When Adam rebelled, he chose to place his intellectual man as superior, and overruling, his spirit man. This is where we are today as a result of Adam. We find it hard to be led by the Spirit of God because we are so used to being led by our brainpower. Our spirit is continually suppressed. This is why we invent religions, to make God suit our image, and give us a system we can handle and control with our natural senses, and natural mind.
Nevertheless, we all still have a spirit man deep inside of each one of us. It is this man and this man alone which bears witness to the presence of a God, who is Spirit. We only hear the voice or the prompting of God with our spirit man. Heeding that prompting is what faith is about.
Paul, in Hebrews, quoting David's psalms says repeatedly, "today, if you WILL hear his voice, harden not your hearts". Softening our hearts is the only way we can ever become sensitive to the beckoning, inner prompting of God. Pride against God just makes us deaf to the Spirit's whisper.

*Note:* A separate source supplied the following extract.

Calculated properties

When MnAg2 (Immm) is calculated with r2SCAN meta-GGA, the minimum plasma energy ħω_p over all directions is 7.02 eV, the highest Drude plasma frequency along any direction is 7.23 eV, the plasma frequency along the a axis is 7.19 eV, the Drude plasma frequency for E ∥ b is 7.23 eV, the Drude plasma frequency for E ∥ c is 7.02 eV and the r.m.s. velocity on the Fermi surface is 9.58 10⁵ m/s. When Hf3InN (Cmcm) is calculated with r2SCAN meta-GGA, the minimum plasma energy ħω_p over all directions is 2.29 eV, the highest Drude plasma frequency along any direction is 5.27 eV, the plasma frequency along the a axis is 5.27 eV, the Drude plasma frequency for E ∥ b is 2.29 eV, the Drude plasma frequency for E ∥ c is 3.16 eV and the r.m.s. velocity on the Fermi surface is 4.83 10⁵ m/s. When LiTi2O4 spinel is calculated with r2SCAN meta-GGA, the minimum plasma energy ħω_p over all directions is 2.22 eV, the highest Drude plasma frequency along any direction is 2.22 eV, the plasma frequency along the a axis is 2.22 eV, the Drude plasma frequency for E ∥ b is 2.22 eV, the Drude plasma frequency for E ∥ c is 2.22 eV and the r.m.s. velocity on the Fermi surface is 2.66 10⁵ m/s. We ran r2SCAN meta-GGA on KBa3Ta4O12 (Im-3m) and found that its minimum plasma energy ħω_p over all directions is 4.31 eV, its highest Drude plasma frequency along any direction is 4.31 eV, its plasma frequency along the a axis is 4.31 eV, its Drude plasma frequency for E ∥ b is 4.31 eV, its Drude plasma frequency for E ∥ c is 4.31 eV and its r.m.s. velocity on the Fermi surface is 6.81 10⁵ m/s. We ran DFT (PBEsol) on Hf2ReB2 (P4/mbm) and found that its minimum plasma energy ħω_p over all directions is 3.02 eV, its highest Drude plasma frequency along any direction is 5.42 eV, its plasma frequency along the a axis is 3.02 eV, its Drude plasma frequency for E ∥ b is 3.02 eV, its Drude plasma frequency for E ∥ c is 5.42 eV and its r.m.s. velocity on the Fermi surface is 5.98 10⁵ m/s. When Hf4TiAl3C7 (P3m1) is calculated with r2SCAN meta-GGA, the minimum plasma energy ħω_p over all directions is 0.60 eV, the highest Drude plasma frequency along any direction is 3.52 eV, the plasma frequency along the a axis is 3.52 eV, the Drude plasma frequency for E ∥ b is 3.52 eV, the Drude plasma frequency for E ∥ c is 0.60 eV and the r.m.s. velocity on the Fermi surface is 7.52 10⁵ m/s. When Pd5InAs (P4/mmm) is calculated with r2SCAN meta-GGA, the minimum plasma energy ħω_p over all directions is 3.08 eV, the highest Drude plasma frequency along any direction is 3.65 eV, the r.m.s. velocity on the Fermi surface is 6.64 10⁵ m/s, the product of bulk resistivity and electron mean free path is 32.4 10⁻¹⁶ Ω m², the resistivity times electron mean free path along the axis where the product is smallest is 25.1 10⁻¹⁶ Ω m² and the (ρλ)_max (worst axis) is 38.0 10⁻¹⁶ Ω m². We ran r2SCAN meta-GGA on SrSc4O6 (Cmcm) and found that its minimum plasma energy ħω_p over all directions is 1.11 eV, its highest Drude plasma frequency along any direction is 3.32 eV, its plasma frequency along the a axis is 3.32 eV, its Drude plasma frequency for E ∥ b is 3.19 eV, its Drude plasma frequency for E ∥ c is 1.11 eV and its r.m.s. velocity on the Fermi surface is 3.27 10⁵ m/s. We ran r2SCAN+rVV10 on In4Bi3 (I-43d) and found that its minimum plasma energy ħω_p over all directions is 4.48 eV, its highest Drude plasma frequency along any direction is 4.48 eV, its plasma frequency along the a axis is 4.48 eV, its Drude plasma frequency for E ∥ b is 4.48 eV, its Drude plasma frequency for E ∥ c is 4.48 eV and its r.m.s. velocity on the Fermi surface is 6.60 10⁵ m/s. We ran r2SCAN meta-GGA on NbTeS4 (P21/c) and found that its minimum plasma energy ħω_p over all directions is 0.46 eV, its highest Drude plasma frequency along any direction is 5.08 eV, its plasma frequency along the a axis is 0.70 eV, its Drude plasma frequency for E ∥ b is 3.56 eV, its Drude plasma frequency for E ∥ c is 5.08 eV and its r.m.s. velocity on the Fermi surface is 8.76 10⁵ m/s. When Lu2Sc4SiS5 (C2/m) is calculated with r2SCAN meta-GGA, the minimum plasma energy ħω_p over all directions is 4.32 eV, the highest Drude plasma frequency along any direction is 4.85 eV, the plasma frequency along the a axis is 4.70 eV, the Drude plasma frequency for E ∥ b is 4.32 eV, the Drude plasma frequency for E ∥ c is 4.65 eV and the r.m.s. velocity on the Fermi surface is 6.20 10⁵ m/s. When MnCu3 (P4/mmm) is calculated with r2SCAN meta-GGA, the minimum plasma energy ħω_p over all directions is 3.18 eV, the highest Drude plasma frequency along any direction is 5.88 eV, the plasma frequency along the a axis is 5.88 eV, the Drude plasma frequency for E ∥ b is 5.88 eV, the Drude plasma frequency for E ∥ c is 3.18 eV and the r.m.s. velocity on the Fermi surface is 5.85 10⁵ m/s. When Ta7Nb11Te24 (Pm) is calculated with r2SCAN meta-GGA, the minimum plasma energy ħω_p over all directions is 0.36 eV, the maximum plasma frequency (r2SCAN) is 2.92 eV, the product of bulk resistivity and electron mean free path is 45.7 10⁻¹⁶ Ω m², the (ρλ)_max (worst axis) is 722.5 10⁻¹⁶ Ω m², the r.m.s. velocity on the Fermi surface is 2.50 10⁵ m/s and the plasma frequency along the a axis is 0.36 eV.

This is why Jesus said to the disciples that unless they came as a little child, they would never see or enter the kingdom of heaven. This is because a child has little difficulty with comprehending spiritual things, his intellect has not matured sufficiently to overpower his spirit. A child has a far greater spiritual awareness than an adult, sadly it is soon schooled out of him.
We each have Adam's decision to make again and again, every day. Are we ruled by our intellect or are we ruled by our spirit. Being ruled by the spirit does not mean that we are unintelligent. It just means that we can identify when both are speaking and which one be given lead.
For many this is exemplified in acts of conscience, when the normal rule of law or intellect is refused, because we recognise that another voice is speaking within us. Sadly those who hate God know that to gain control of a society, the first things they have to subvert is conscience.
The more I choose to heed that inner voice, that quiet whispering of the spirit, the clearer it becomes. That voice has even saved my life on occasion.
So Jax, I believe you are absolutely right when you say that faith is a "suspension of disbelief". For me, that is as clear a description as any I have heard. Thanks.